Cash flows used in investing activities during the nine months ended September
30, 2013, were $468 million compared to $701 million in the prior year period.
The decrease in outflows was primarily due to $156 million in non-hedging
interest rate swap settlements paid in the prior year period that did not
recur this year, as well as lower capital expenditures during the nine months
ended September 30, 2013, compared to the prior year period, primarily due to
the timing of our construction projects and turbine modernization program.
Also contributing to the decrease in outflows was $12 million of transmission
credits related to the construction of our Russell City Energy Center that
were purchased in the prior year period and did not recur this year.

Cash flows used in financing activities were $207 million and were primarily
related to the execution of our share repurchase program, offset by net
proceeds associated with the refinancing of our CCFC notes and the receipt of
proceeds from project debt related to our Russell City and Los Esteros
construction projects.

In October 2013, we launched a tender offer to repay our $1.08 billion 7.25%
Senior Secured Notes due 2017 with proceeds from a concurrently launched $390
million 2020 Term Loan that bears interest at LIBOR + 3% and $750 million of
6% Senior Secured Notes due 2022. During the same month, we also issued $490
million of 5.875% Senior Secured Notes due 2024, the proceeds of which we
intend to use to redeem 10% of our remaining Senior Secured Notes. “These
refinancings continue to show Calpine’s focus on balance sheet management, and
the interest savings produced will directly contribute to the growth of our
Adjusted Free Cash Flow Per Share,” said Zamir Rauf, Calpine’s Chief Financial
Officer.

| INSTRUCTIONS FOR THE TASK |
Answer these questions from the excerpt on Calpine's cash flows and refinancings.
(a) How much cash was used in investing activities during the nine months ended September 30, 2013?
(b) What amount of transmission credits was purchased in the prior year period?
(c) In what year are the 5.875% Senior Secured Notes due?

| DATA EXTRACTS |

Calculations on a (041) slab of Cu₆BaSi₂ (space group Cmcm, #63) with DFT (r2SCAN) yield a γ_surf of 1.18 J m⁻².

Calculations on a (011̄3) slab of MoW₂Sc (space group P3m1, #156) with DFT (r2SCAN) yield a γ_surf of 2.63 J m⁻².

Calculations on a (013) slab of CoFeSc (space group Imma, #74) with DFT (r2SCAN) yield a γ_surf of 2.15 J m⁻².

With r2SCAN+U, we obtain for Cu₃O₄ (space group C2/m, #12) a cell volume per atom of 10.4 A^3/atom.

Calculations on the (1-10) surface of Zn4Ti3Ge3O16 (space group P1) with DFT (r2SCAN) yield a γ_surf of 1.04 J m⁻².

With r2SCANh, we obtain for La16Ir15AsO48 (space group P1) a calculated band gap of 2.01 eV.

With r2SCAN, with faces that a learned potential relaxed and DFT didn't, we obtain for CsCl-type RuSi (space group Pm3̄m, #221) an E_form of a 5 nm particle from MLFF-relaxed slabs not re-relaxed in DFT of -0.433 eV/atom.

With DFT (r2SCAN), we obtain for InScTeO₆ (space group P321, #150) a density of 5.84 g/cm^3, an energy relative to competing phases of -2 meV/atom and a cohesive energy per atom of 5.00 eV/atom.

| ANSWER SECTION |
(a) $468 million
(b) $12 million
(c) 2024